Coming to be, coming to be…

Whatever we fear in the world, we make more likely to be.

If we are fearful and angry about that fearful angry world we see coming to be out there, we contribute to creating that world.

If we hate the violence and evil we see forming around us in the world, we become part of that hateful, violent world.

Rather, we must live in love with peaceful hearts, helping that more peaceful, loving world come to be.

—This came to me as a voice speaking in that mysterious space between dreaming and waking. I am honoring its resonance in my heart.

After Buddhism…

Yes, I have been waiting on this book for all my life.

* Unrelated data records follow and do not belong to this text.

Si 10.061 6.725 11.331
O 5.638 8.433 11.272
Si 6.343 9.886 11.286
O 1.819 11.704 11.32
O 9.298 5.3 11.374
O 3.629 1.632 11.638
O -0.066 4.813 11.636
O 5.262 11.044 11.623
O 9.037 7.91 11.738
Si 5.739 4.465 11.831
Si 9.472 1.277 11.851
O 7.205 3.796 11.896
Si 2.016 7.684 11.876
Si -1.718 10.86 11.85
O 10.95 0.649 11.961
O 3.493 7.054 12.048
O -0.25 10.204 12
O 9.56 2.818 12.334
O 5.879 6.019 12.257
O 2.118 9.24 12.305
O -1.582 12.413 12.28
O 5.866 0.457 12.351
Si 12.458 1.086 12.391
O 2.131 3.615 12.4
Si 8.7 4.19 12.397
O 11.266 6.774 12.406
Si 5.038 7.403 12.375
O 7.511 9.957 12.406
Si 1.271 10.617 12.392
Si 5.089 12.23 12.71
O 8.48 0.425 12.811
Si 3.44 2.749 12.81
Si -0.274 5.918 12.811
Si 8.831 9.103 12.817
O 10.114 10.093 12.835
O 4.754 3.698 12.862
O 1.022 6.892 12.881
N 5.194 8.136 13.917
N 1.527 11.29 13.942
N -0.212 1.728 13.957
N 8.808 4.803 13.988
H -0.409 2.717 14.09
H 8.322 5.68 14.149
H 1.282 12.27 14.081
N 3.206 2.002 14.318
N -0.527 5.173 14.318
H 6.15 8.148 14.272
H 5.021 10.525 14.279
H 3.682 11.45 14.316
N 4.712 11.505 14.261
N 8.519 8.426 14.358
H 2.246 1.914 14.632
H 11.367 5.081 14.622
H 4.58 7.784 14.641
H 12.288 1.196 14.74
H 8.543 4.143 14.715
H 9.246 7.813 14.712
H 1.253 10.753 14.755
H 6.864 2.004 14.881
H 3.841 2.191 15.08
H 0.098 5.352 15.089
H 8.303 9.109 15.079
H 8.6 1.868 15.161
H 7.707 11.456 15.233
C 7.618 1.631 15.589
Al 5.399 12.374 15.969
C 7.103 11.362 16.148
H 6.9 10.292 16.308
H 7.506 2.219 16.51
H 2.984 12.349 16.924
H 7.736 11.685 16.982
C 3.94 11.89 17.215
H 3.765 10.806 17.262
H 4.132 12.214 18.245

A slab (1 Al, 2 C, 29 H, 8 N, 56 O and 32 Si atoms), relaxed in r2SCAN+rVV10 with the first 40 atoms held:
128
Lattice="12.8567 0 0 -2.0524 12.6918 0 0 0 25" pbc="T T F"
H 7.08 2.814 6
H 3.353 5.987 6
H -0.375 9.16 6
H 8.755 12.333 6
H 1.73 0.184 6.474
H 10.859 3.357 6.474
H 7.132 6.53 6.474
H 3.405 9.703 6.474
O 5.86 1.102 7.332
O 2.133 4.275 7.332
O 11.262 7.448 7.332
O 7.535 10.621 7.332
Si 6.589 2.542 7.355
Si 2.862 5.715 7.355
Si -0.866 8.888 7.355
Si 8.264 12.061 7.355
Si 2.254 0.295 7.843
O 9.267 0.518 7.774
Si 11.383 3.467 7.843
O 5.539 3.691 7.774
Si 7.656 6.64 7.843
O 1.812 6.864 7.774
Si 3.929 9.813 7.843
O 10.941 10.037 7.774
O 0 2.816 7.898
O 9.129 5.989 7.898
O 5.402 9.162 7.898
O 1.675 12.335 7.898
Si 5.232 0.017 8.345
O 2.383 1.84 8.29
O 0.008 9.533 9.225
O 8.57 3.279 9.473
O 2.92 6.984 9.473
O -2.73 10.69 9.473
O 3.838 2.948 10.205
O -1.814 6.639 10.212
O 4.531 10.405 10.197
O 6.67 0.24 10.53
O 1 3.939 10.54
O 7.344 7.636 10.568
O 0.226 0.3 10.829
O 6.552 4.006 10.819
O 0.898 7.702 10.848
Zr 5.552 2.02 11.127
Zr -0.116 5.744 11.17
Zr 6.224 9.434 11.159
O 4.25 0.465 11.294
Zr -0.265 2.357 11.293
Zr 6.037 6.074 11.349
O 4.91 7.872 11.257
Zr 0.394 9.781 11.349
O -1.396 4.142 11.374
Zr 8.611 3.54 11.489
Zr 2.969 7.25 11.518
Zr -2.687 10.963 11.539
O 9.753 1.747 11.623
O 4.066 5.438 11.562
O -1.573 9.15 11.569
Zr 8.456 0.152 11.774
Zr 2.794 3.846 11.799
Zr -2.84 7.572 11.811
O 2.474 9.321 12.038
O 1.741 1.899 12.09
O 8.1 5.554 12.104
O 7.336 1.997 12.331
O 1.672 5.66 12.386
O -3.968 9.405 12.378
O 4.544 2.961 12.683
O -1.157 6.609 12.709
O 5.152 10.296 12.688
F -0.203 2.653 13.423
O 6.049 6.448 13.393
O 0.477 10.118 13.394
O 2.702 0.087 13.649
O 3.256 7.44 13.629
F 8.817 3.693 13.698
O 2.434 3.676 13.935
O -3.258 7.426 13.925
O 8.085 0.025 13.964
Zr 2.166 9.218 14.141
Zr 7.688 5.551 14.193
F 0.788 7.557 14.201
Zr 1.478 1.688 14.257
O 0.182 0.144 14.357
Zr 7.546 2.014 14.637
O 6.55 3.861 14.637
F 0.06 5.232 14.641
Zr 2.073 5.714 14.571
F 6.248 8.833 14.616
O 5.629 1.434 14.735
Zr 4.582 3.343 14.684
Zr -3.548 9.466 14.654
Zr 5.222 10.864 14.719
Zr -1.255 6.977 14.798
F 9.731 1.706 14.855
O 4.125 5.334 14.894
O -1.496 8.986 14.886
Zr -0.645 10.877 15.148
Zr 4.868 7.187 15.189
F 3.954 9.226 15.334
F 3.281 1.801 15.422
F 9.372 5.515 15.461
F 6.712 6.299 15.815
F 1.16 9.812 15.797
F 2.626 7.193 15.919
F -2.785 10.893 15.994
F 0.983 2.365 16.167
F 8.113 8.582 16.328
F 1.942 4.717 16.383
F 7.737 1.892 16.53
F -0.451 6.987 16.537
F 5.588 10.724 16.592
F 4.225 3.513 16.807
F 4.516 0.118 17.029
F 4.935 7.464 17.058
Zr 2.355 3.08 17.721
H -0.163 0.662 18.195
H -3.984 10.457 18.218
C 0.707 0.271 18.714
N 1.76 1.264 18.677
H 5.688 1.456 18.702
F 1.585 4.243 18.981
N 3.736 2.165 19.087
C 2.967 1.081 19.221
H 5.56 3.142 19.22
H -0.685 10.56 19.34
C 5.156 2.142 19.366
H 0.414 0.052 19.744
H -2.33 10.183 19.885
C -1.555 10.943 19.876
H 5.347 1.849 20.402
H 3.737 0.042 20.901

A slab (C4F47H9N2O48Zr36), relaxed in r2SCAN+rVV10 with the first 48 atoms held:
146
Lattice="11.9703 0 0 -4.9808 11.1149 0 0 0 30" pbc="T T F"
F 9.416 1.998 6.005
F 3.769 5.708 6.004
F -1.879 9.416 6
F 6.556 1.361 6.582
F 0.907 5.067 6.582
F 7.224 8.771 6.582
F 2.499 2.951 6.812
F 8.819 6.657 6.812
F 3.168 10.36 6.813
F -0.054 2.424 6.918
F 6.268 6.127 6.92
F 0.618 9.832 6.919
F 1.662 0.015 7.116
F 7.983 3.722 7.116
F 2.332 7.427 7.116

Although I’m not yet halfway thru it, I’m loving Stephen Batchelor’s new book. I’m reading it slowly, as it’s pretty heady stuff, but Therese talked about the central idea of it during our retreat at Southern Dharma in April, so I had the basic sense of it already.

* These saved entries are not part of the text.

Relaxed structures: ZnGeO3

The amount of Ti in ZnGeO3 was varied, by putting it in place of one Ge atom in cells of 40 and 20 atoms. In each cell the atoms and the lattice relaxed.

ZnGeO3 (Pnma), relaxed in HSEsol:
{"group": "Pnma", "cell": {"a": 5.031, "b": 7.247, "c": 4.95}, "sites": [["Ge", "4a", 0, 0, 0], ["O", "4c", 0.0579, 0.75, 0.1134], ["O", "8d", 0.1907, 0.5604, 0.6849], ["Zn", "4c", 0.0394, 0.25, 0.4953]]}

Ti substituting for Ge in ZnGeO3 (Pnma), 12.5% Ti, relaxed in HSE06:
40
Lattice="-5.0867 0.0109 -4.9984 5.0943 -0.0111 -5.006 0.016 -7.324 -0.0001" pbc="T T T"
O 0.282 -1.879 -9.439
O -0.978 -6.882 -8.405
O -0.981 -4.13 -8.443
Zn 0.213 -5.481 -7.509
Zn -0.184 -1.841 -7.475
O -2.838 -5.479 -6.937
O 2.286 -5.492 -6.928
O 0.982 -3.235 -6.58
O 0.949 -0.423 -6.595
O 3.491 -0.437 -5.962
O -1.551 -3.225 -5.932
O 3.533 -3.206 -5.943
O -1.58 -0.425 -5.91
O -0.281 -5.49 -5.556
Zn -2.331 -5.483 -4.985
Zn 2.752 -5.483 -4.973
Ge 0.012 -3.662 -5.002
Zn -2.728 -1.841 -5.032
Zn 2.355 -1.841 -5.02
Ge 0.004 0 -5.002
O 0.304 -1.834 -4.448
O 1.604 -6.899 -4.094
O -3.509 -4.118 -4.061
O 1.574 -4.099 -4.073
O -3.467 -6.887 -4.043
O -0.925 -6.902 -3.41
O -0.958 -4.089 -3.424
O -2.263 -1.832 -3.077
O 2.862 -1.845 -3.067
Zn 0.208 -5.484 -2.53
Ge -2.535 -3.657 -2.499
Ge 2.555 -3.668 -2.503
Zn -0.189 -1.843 -2.495
Ge -2.543 0.005 -2.499
Ge 2.547 -0.006 -2.503
O 1.005 -3.194 -1.562
O 1.002 -0.442 -1.599
O -0.258 -5.445 -0.566
Ge 0.008 -3.662 0
Ti 0 0 0

Ti substituting for Ge in ZnGeO3 (Pnma), 12.5% Ti, relaxed in PBEsol:
40
Lattice="-5.0857 0.0111 -5.0125 5.0967 -0.0112 -5.0236 0.0162 -7.352 0" pbc="T T T"
O 0.303 -1.885 -9.46
O -0.973 -4.169 -8.463
O -0.964 -6.902 -8.424
Zn 0.217 -5.508 -7.53
Zn -0.182 -1.846 -7.507
O -2.864 -5.499 -6.947
O 2.265 -5.515 -6.936
O 0.972 -3.236 -6.617
O 0.937 -0.432 -6.632
O 3.526 -3.2 -5.953
O 3.487 -0.448 -5.97
O -1.559 -3.223 -5.938
O -1.593 -0.436 -5.915
O -0.308 -5.512 -5.585
Zn -2.331 -5.509 -5.003
Zn 2.767 -5.506 -4.989
Ge 0.014 -3.676 -5.018
Zn -2.74 -1.846 -5.048
Zn 2.358 -1.843 -5.033
Ge 0.006 0 -5.018
O 0.335 -1.84 -4.451
O -3.459 -6.904 -4.066
O 1.621 -6.916 -4.122
O -3.499 -4.152 -4.084
O 1.586 -4.129 -4.099
O -0.909 -6.92 -3.404
O -0.945 -4.116 -3.419
O 2.891 -1.853 -3.089
O -2.238 -1.837 -3.101
Zn 0.209 -5.506 -2.529
Ge -2.535 -3.67 -2.506
Ge 2.556 -3.682 -2.512
Zn -0.19 -1.844 -2.506
Ge -2.543 0.006 -2.506
Ge 2.548 -0.006 -2.512
O 1 -3.183 -1.573
O 0.991 -0.45 -1.612
O -0.276 -5.467 -0.577
Ge 0.008 -3.676 0
Ti 0 0 0

Ti substituting for Ge in ZnGeO3 (Pnma), 12.5% Ti, relaxed in r2SCAN:
40
Lattice="-5.0887 0.012 -5.0005 5.0967 -0.0123 -5.0086 0.0177 -7.3322 -0.0002" pbc="T T T"
O 0.289 -1.885 -9.434
O -0.974 -6.883 -8.402
O -0.98 -4.144 -8.445
Zn 0.218 -5.488 -7.514
Zn -0.187 -1.843 -7.478
O -2.847 -5.484 -6.933
O 2.283 -5.499 -6.923
O 0.981 -3.234 -6.588
O 0.944 -0.427 -6.604
O 3.486 -0.445 -5.962
O -1.552 -3.222 -5.931
O 3.534 -3.201 -5.944
O -1.586 -0.431 -5.908
O -0.287 -5.496 -5.565
Zn -2.327 -5.489 -4.986
Zn 2.762 -5.49 -4.973
Ge 0.013 -3.666 -5.005
Zn -2.736 -1.842 -5.037
Zn 2.353 -1.843 -5.024
Ge 0.004 0 -5.005
O 0.313 -1.836 -4.444
O 1.611 -6.902 -4.102
O -3.508 -4.131 -4.066
O 1.578 -4.11 -4.079
O -3.46 -6.888 -4.048
O -0.918 -6.905 -3.405
O -0.955 -4.098 -3.421
O -2.257 -1.833 -3.086
O 2.872 -1.848 -3.076
Zn 0.213 -5.49 -2.531
Ge -2.535 -3.66 -2.5
Ge 2.557 -3.672 -2.504
Zn -0.192 -1.844 -2.496
Ge -2.544 0.006 -2.5
Ge 2.548 -0.006 -2.504
O 1.005 -3.189 -1.564
O 1 -0.45 -1.608
O -0.263 -5.448 -0.575
Ge 0.009 -3.666 0
Ti 0 0 0

Ti substituting for Ge in ZnGeO3 (Pnma), 12.5% Ti, relaxed in r2SCAN+rVV10:
40
Lattice="-5.0786 0.0119 -4.9876 5.0866 -0.0121 -4.9956 0.0175 -7.311 -0.0002" pbc="T T T"
O 0.289 -1.879 -9.408
O -0.971 -6.861 -8.379
O -0.976 -4.132 -8.422
Zn 0.223 -5.473 -7.497
Zn -0.192 -1.837 -7.457
O -2.84 -5.469 -6.913
O 2.279 -5.483 -6.903
O 0.978 -3.223 -6.571
O 0.941 -0.427 -6.588
O -1.551 -3.212 -5.915
O 3.526 -3.191 -5.928
O -1.583 -0.431 -5.892
O 3.477 -0.445 -5.945
O -0.285 -5.48 -5.552
Zn -2.318 -5.473 -4.971
Zn 2.761 -5.475 -4.958
Ge 0.013 -3.656 -4.992
Zn -2.736 -1.836 -5.026
Zn 2.343 -1.838 -5.013
Ge 0.004 0 -4.992
O 0.311 -1.831 -4.431
O 1.609 -6.881 -4.091
O -3.5 -4.121 -4.056
O 1.576 -4.1 -4.069
O -3.452 -6.866 -4.039
O -0.916 -6.885 -3.395
O -0.953 -4.088 -3.412
O -2.253 -1.828 -3.08
O 2.866 -1.843 -3.07
Zn 0.217 -5.474 -2.527
Ge 2.552 -3.662 -2.498
Ge -2.531 -3.65 -2.494
Zn -0.197 -1.839 -2.487
Ge -2.539 0.006 -2.494
Ge 2.543 -0.006 -2.498
O 1.002 -3.179 -1.561
O 0.997 -0.45 -1.604
O -0.263 -5.432 -0.576
Ge 0.009 -3.655 0
Ti 0 0 0

Ti substituting for Ge in ZnGeO3 (Pnma), 12.5% Ti, relaxed in HSEsol:
40
Lattice="-5.0465 0.0108 -4.958 5.0541 -0.0109 -4.9656 0.0158 -7.2643 -0.0001" pbc="T T T"
O 0.286 -1.863 -9.358
O -0.969 -4.1 -8.372
O -0.966 -6.821 -8.333
Zn 0.217 -5.437 -7.45
Zn -0.188 -1.825 -7.414
O -2.821 -5.435 -6.878
O 2.263 -5.448 -6.868
O 0.97 -3.206 -6.531
O 0.937 -0.421 -6.546
O -1.543 -3.196 -5.88
O 3.501 -3.176 -5.892
O -1.572 -0.425 -5.859
O 3.458 -0.438 -5.909
O -0.284 -5.445 -5.514
Ge 0.012 -3.632 -4.962
Zn -2.714 -1.825 -4.993
Zn 2.331 -1.827 -4.979
Ge 0.004 0 -4.962
Zn -2.308 -5.438 -4.945
Zn 2.737 -5.439 -4.931
O 0.307 -1.819 -4.409
O 1.595 -6.84 -4.064
O -3.435 -6.826 -4.015
O -3.478 -4.088 -4.032
O 1.566 -4.069 -4.044
O -0.913 -6.843 -3.378
O -0.947 -4.058 -3.393
O -2.24 -1.817 -3.055
O 2.845 -1.83 -3.046
Zn 0.211 -5.439 -2.51
Ge -2.515 -3.627 -2.479
Ge 2.535 -3.638 -2.483
Zn -0.194 -1.827 -2.474
Ge -2.523 0.005 -2.479
Ge 2.527 -0.005 -2.483
O 0.993 -3.165 -1.552
O 0.989 -0.443 -1.59
O -0.263 -5.401 -0.566
Ge 0.008 -3.632 0
Ti 0 0 0

Ti substituting for Ge in ZnGeO3 (Pnma), 25% Ti, relaxed in HSE06:
20
Lattice="-0.0067 0.0006 5.0116 5.1094 -0.0229 -0.0067 -0.0335 7.3438 0.0008" pbc="T T T"
Ti 0 0 0
Zn 2.742 1.846 0.024
Ge -0.017 3.672 0
O 0.254 5.458 0.56
O 1.621 0.417 0.939
O 1.549 3.205 0.942
O 4.132 0.409 1.614
O 4.096 3.192 1.562
O 2.826 5.482 1.923
Ge 2.551 -0.011 2.502
Zn 0.183 1.858 2.492
Ge 2.535 3.661 2.503
Zn 4.886 5.463 2.514
O 2.243 1.839 3.083
O 0.973 4.129 3.443
O 0.938 6.912 3.392
O 3.52 4.116 4.064
O 3.448 6.904 4.067
O 4.815 1.864 4.446
Zn 2.327 5.475 4.982

Ti substituting for Ge in ZnGeO3 (Pnma), 25% Ti, relaxed in PBEsol:
20
Lattice="-0.0101 0.0003 5.0237 5.1084 -0.0231 -0.0102 -0.0335 7.367 0.0005" pbc="T T T"
Ti 0 0 0
Zn 2.751 1.845 0.023
Ge -0.017 3.683 0
O 0.273 5.477 0.569
O 1.63 0.425 0.927
O 1.559 3.198 0.931
O 4.144 0.414 1.625
O 4.103 3.182 1.574
O 2.85 5.501 1.911
Ge 2.549 -0.011 2.507
Zn 0.181 1.857 2.505
Ge 2.532 3.672 2.507
Zn 4.883 5.487 2.509
O 2.215 1.843 3.103
O 0.962 4.162 3.44
O 0.921 6.93 3.389
O 3.506 4.146 4.083
O 3.435 6.919 4.087
O 4.792 1.868 4.445
Zn 2.314 5.499 4.991

Ti substituting for Ge in ZnGeO3 (Pnma), 25% Ti, relaxed in r2SCAN:
20
Lattice="-0.0071 0.0005 5.0144 5.1117 -0.0255 -0.0071 -0.0371 7.3531 0.0008" pbc="T T T"
Ti 0 0 0
Zn 2.749 1.846 0.026
Ge -0.019 3.677 0
O 0.259 5.461 0.567
O 1.63 0.423 0.935
O 1.551 3.201 0.939
O 4.138 0.413 1.625
O 4.098 3.187 1.567
O 2.833 5.488 1.915
Ge 2.552 -0.012 2.504
Zn 0.185 1.86 2.494
Ge 2.534 3.664 2.504
Zn 4.883 5.468 2.514
O 2.235 1.84 3.093
O 0.969 4.141 3.441
O 0.929 6.915 3.383
O 3.517 4.128 4.07
O 3.437 6.905 4.073
O 4.808 1.867 4.441
Zn 2.319 5.482 4.983

Ti substituting for Ge in ZnGeO3 (Pnma), 25% Ti, relaxed in r2SCAN+rVV10:
20
Lattice="-0.007 0.0004 5.0012 5.1018 -0.025 -0.0071 -0.0364 7.3318 0.0005" pbc="T T T"
Ti 0 0 0
Zn 2.749 1.84 0.028
Ge -0.018 3.666 0
O 0.259 5.445 0.568
O 1.628 0.423 0.931
O 1.548 3.189 0.936
O 4.131 0.414 1.622
O 4.091 3.177 1.563
O 2.827 5.473 1.908
Ge 2.547 -0.012 2.497
Zn 0.19 1.854 2.484
Ge 2.529 3.654 2.497
Zn 4.868 5.453 2.51
O 2.231 1.834 3.086
O 0.967 4.131 3.432
O 0.927 6.893 3.373
O 3.51 4.118 4.059
O 3.43 6.884 4.064
O 4.799 1.862 4.427
Zn 2.309 5.467 4.967

Ti substituting for Ge in ZnGeO3 (Pnma), 25% Ti, relaxed in HSEsol:
20
Lattice="-0.0065 0.0003 4.9712 5.0684 -0.0224 -0.0065 -0.0326 7.2839 0.0004" pbc="T T T"
Ti 0 0 0
Zn 2.727 1.83 0.024
Ge -0.016 3.642 0
O 0.259 5.414 0.559
O 1.613 0.418 0.927
O 1.542 3.176 0.93
O 4.103 0.41 1.606
O 4.068 3.164 1.553
O 2.809 5.439 1.904
Ge 2.531 -0.011 2.482
Zn 0.188 1.842 2.471
Ge 2.515 3.631 2.483
Zn 4.842 5.42 2.495
O 2.22 1.823 3.061
O 0.961 4.098 3.412
O 0.926 6.852 3.359
O 3.488 4.086 4.035
O 3.416 6.844 4.038
O 4.77 1.848 4.406
Zn 2.302 5.432 4.941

I will wait until I’m done reading before I try to really address it here, but the thing about it that has so captivated me is that it allows me to understand first why I was so sure, all those years ago, that Buddhism was for me, and second, why it has been hard to relate to the institutional versions of it with which I have been involved.

Basically Stephen says is that in the first 300 years or so after the Buddha died, many modifications were made to the teachings, changing them from the very practical, relative message evident in the early texts to a more ontological, absolutist kind of religion. And… that what the Buddha was saying is that awakening is not some metaphysical event that ends all desire and thus frees one from suffering, but a process of coming to an understanding of how to end – at least moderate – one’s natural reactivity so that one lives one’s life with a perspective that makes the existential condition of life tolerable and allows one to cultivate an integrated, authentic life.

Yes, that’s the Buddha I have always been looking for!